* _TASK PROMPT_: After finding the line with "slab, 8.4 Å" in the entries below, retype exactly each line from there through the line with "for Cs, 25%", including that final line.
+++ INPUT FOR THIS TASK
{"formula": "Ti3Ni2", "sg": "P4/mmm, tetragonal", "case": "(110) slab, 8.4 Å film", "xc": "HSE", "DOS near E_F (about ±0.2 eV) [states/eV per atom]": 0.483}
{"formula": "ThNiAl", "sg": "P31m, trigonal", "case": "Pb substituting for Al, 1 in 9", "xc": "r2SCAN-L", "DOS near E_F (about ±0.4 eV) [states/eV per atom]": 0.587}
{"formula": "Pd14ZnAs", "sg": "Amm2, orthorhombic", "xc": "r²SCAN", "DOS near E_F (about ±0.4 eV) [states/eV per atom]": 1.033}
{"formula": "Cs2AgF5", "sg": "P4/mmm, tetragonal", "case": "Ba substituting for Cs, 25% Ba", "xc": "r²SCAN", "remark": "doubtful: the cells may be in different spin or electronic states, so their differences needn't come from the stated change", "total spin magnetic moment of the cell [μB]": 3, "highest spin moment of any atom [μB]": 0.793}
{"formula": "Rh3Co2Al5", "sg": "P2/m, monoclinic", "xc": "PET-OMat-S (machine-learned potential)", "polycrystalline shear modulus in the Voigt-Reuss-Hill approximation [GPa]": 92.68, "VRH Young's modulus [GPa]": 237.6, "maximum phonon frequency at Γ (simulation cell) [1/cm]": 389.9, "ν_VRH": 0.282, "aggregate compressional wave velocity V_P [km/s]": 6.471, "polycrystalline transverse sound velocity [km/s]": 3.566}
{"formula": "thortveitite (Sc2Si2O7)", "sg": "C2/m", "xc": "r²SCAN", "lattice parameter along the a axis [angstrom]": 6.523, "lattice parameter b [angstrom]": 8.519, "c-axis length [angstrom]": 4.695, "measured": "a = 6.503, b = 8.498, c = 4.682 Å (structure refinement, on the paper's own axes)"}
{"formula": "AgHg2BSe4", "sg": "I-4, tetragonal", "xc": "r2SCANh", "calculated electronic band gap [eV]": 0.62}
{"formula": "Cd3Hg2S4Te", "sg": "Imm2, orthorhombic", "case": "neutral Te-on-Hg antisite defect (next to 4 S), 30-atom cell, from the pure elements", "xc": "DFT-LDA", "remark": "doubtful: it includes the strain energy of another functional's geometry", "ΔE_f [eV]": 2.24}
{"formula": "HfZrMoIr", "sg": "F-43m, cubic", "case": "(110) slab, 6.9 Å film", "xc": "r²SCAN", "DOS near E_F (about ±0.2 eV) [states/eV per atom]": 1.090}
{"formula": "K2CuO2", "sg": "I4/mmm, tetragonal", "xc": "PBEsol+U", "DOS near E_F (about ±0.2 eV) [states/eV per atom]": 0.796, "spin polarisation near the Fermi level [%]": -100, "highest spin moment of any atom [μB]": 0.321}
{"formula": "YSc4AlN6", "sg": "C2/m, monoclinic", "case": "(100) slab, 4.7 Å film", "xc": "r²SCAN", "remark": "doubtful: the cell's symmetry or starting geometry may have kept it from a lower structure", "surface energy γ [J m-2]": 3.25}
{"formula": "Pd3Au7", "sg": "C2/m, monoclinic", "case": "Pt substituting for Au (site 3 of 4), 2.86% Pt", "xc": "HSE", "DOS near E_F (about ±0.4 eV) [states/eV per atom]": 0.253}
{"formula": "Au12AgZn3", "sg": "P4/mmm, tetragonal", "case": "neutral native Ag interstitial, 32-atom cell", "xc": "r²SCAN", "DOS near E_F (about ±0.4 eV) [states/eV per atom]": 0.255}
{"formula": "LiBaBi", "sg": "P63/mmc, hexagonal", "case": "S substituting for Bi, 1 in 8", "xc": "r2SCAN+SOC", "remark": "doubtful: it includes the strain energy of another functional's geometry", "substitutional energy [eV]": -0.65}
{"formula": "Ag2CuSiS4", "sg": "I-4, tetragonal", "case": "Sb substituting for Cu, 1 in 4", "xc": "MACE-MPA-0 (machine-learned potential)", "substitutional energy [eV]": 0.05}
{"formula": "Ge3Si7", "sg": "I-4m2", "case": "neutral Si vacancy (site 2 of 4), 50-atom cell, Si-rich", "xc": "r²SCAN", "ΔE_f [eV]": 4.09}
++++++
+++ INPUT FOR THIS TASK
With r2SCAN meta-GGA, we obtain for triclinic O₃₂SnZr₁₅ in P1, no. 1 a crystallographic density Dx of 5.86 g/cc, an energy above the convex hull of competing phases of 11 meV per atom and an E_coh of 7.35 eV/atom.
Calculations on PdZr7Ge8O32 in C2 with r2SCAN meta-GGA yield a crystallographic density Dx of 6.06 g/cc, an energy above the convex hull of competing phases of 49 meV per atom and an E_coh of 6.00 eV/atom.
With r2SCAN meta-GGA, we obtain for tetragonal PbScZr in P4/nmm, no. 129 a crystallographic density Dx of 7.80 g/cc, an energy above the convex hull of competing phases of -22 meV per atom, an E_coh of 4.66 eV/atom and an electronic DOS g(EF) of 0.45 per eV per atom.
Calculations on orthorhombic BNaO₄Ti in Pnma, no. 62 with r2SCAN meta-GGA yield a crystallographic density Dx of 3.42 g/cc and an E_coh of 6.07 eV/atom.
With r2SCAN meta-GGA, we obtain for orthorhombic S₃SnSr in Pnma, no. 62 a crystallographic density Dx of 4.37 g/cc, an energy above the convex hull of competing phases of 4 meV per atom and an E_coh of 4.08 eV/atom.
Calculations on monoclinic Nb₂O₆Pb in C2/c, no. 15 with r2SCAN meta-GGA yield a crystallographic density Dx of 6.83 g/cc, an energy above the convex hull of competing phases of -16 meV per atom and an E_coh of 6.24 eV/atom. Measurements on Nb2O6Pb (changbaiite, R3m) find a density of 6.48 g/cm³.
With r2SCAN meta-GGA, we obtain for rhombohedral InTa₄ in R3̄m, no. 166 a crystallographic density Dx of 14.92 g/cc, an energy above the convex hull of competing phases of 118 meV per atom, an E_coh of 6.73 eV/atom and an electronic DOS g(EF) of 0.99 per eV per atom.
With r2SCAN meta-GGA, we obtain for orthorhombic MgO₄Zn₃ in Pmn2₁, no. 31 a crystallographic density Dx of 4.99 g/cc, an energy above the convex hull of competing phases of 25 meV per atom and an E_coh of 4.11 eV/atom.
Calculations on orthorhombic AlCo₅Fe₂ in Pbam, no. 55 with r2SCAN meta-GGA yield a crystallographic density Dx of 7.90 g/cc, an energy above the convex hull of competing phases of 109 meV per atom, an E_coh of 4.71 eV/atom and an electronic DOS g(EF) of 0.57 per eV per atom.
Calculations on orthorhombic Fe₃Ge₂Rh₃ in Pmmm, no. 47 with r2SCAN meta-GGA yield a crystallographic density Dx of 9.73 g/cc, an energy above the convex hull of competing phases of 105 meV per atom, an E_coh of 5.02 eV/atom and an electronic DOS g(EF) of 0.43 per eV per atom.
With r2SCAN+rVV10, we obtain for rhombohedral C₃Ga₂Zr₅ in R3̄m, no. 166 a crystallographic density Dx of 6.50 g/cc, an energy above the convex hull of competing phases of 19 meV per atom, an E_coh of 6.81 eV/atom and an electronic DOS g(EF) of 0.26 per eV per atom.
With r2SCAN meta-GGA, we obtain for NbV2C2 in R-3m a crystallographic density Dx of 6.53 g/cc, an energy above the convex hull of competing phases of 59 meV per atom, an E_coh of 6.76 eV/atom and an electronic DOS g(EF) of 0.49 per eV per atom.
++++++
* _THE COMPLETED TASK_:
{"formula": "Ti3Ni2", "sg": "P4/mmm, tetragonal", "case": "(110) slab, 8.4 Å film", "xc": "HSE", "DOS near E_F (about ±0.2 eV) [states/eV per atom]": 0.483}
{"formula": "ThNiAl", "sg": "P31m, trigonal", "case": "Pb substituting for Al, 1 in 9", "xc": "r2SCAN-L", "DOS near E_F (about ±0.4 eV) [states/eV per atom]": 0.587}
{"formula": "Pd14ZnAs", "sg": "Amm2, orthorhombic", "xc": "r²SCAN", "DOS near E_F (about ±0.4 eV) [states/eV per atom]": 1.033}
{"formula": "Cs2AgF5", "sg": "P4/mmm, tetragonal", "case": "Ba substituting for Cs, 25% Ba", "xc": "r²SCAN", "remark": "doubtful: the cells may be in different spin or electronic states, so their differences needn't come from the stated change", "total spin magnetic moment of the cell [μB]": 3, "highest spin moment of any atom [μB]": 0.793}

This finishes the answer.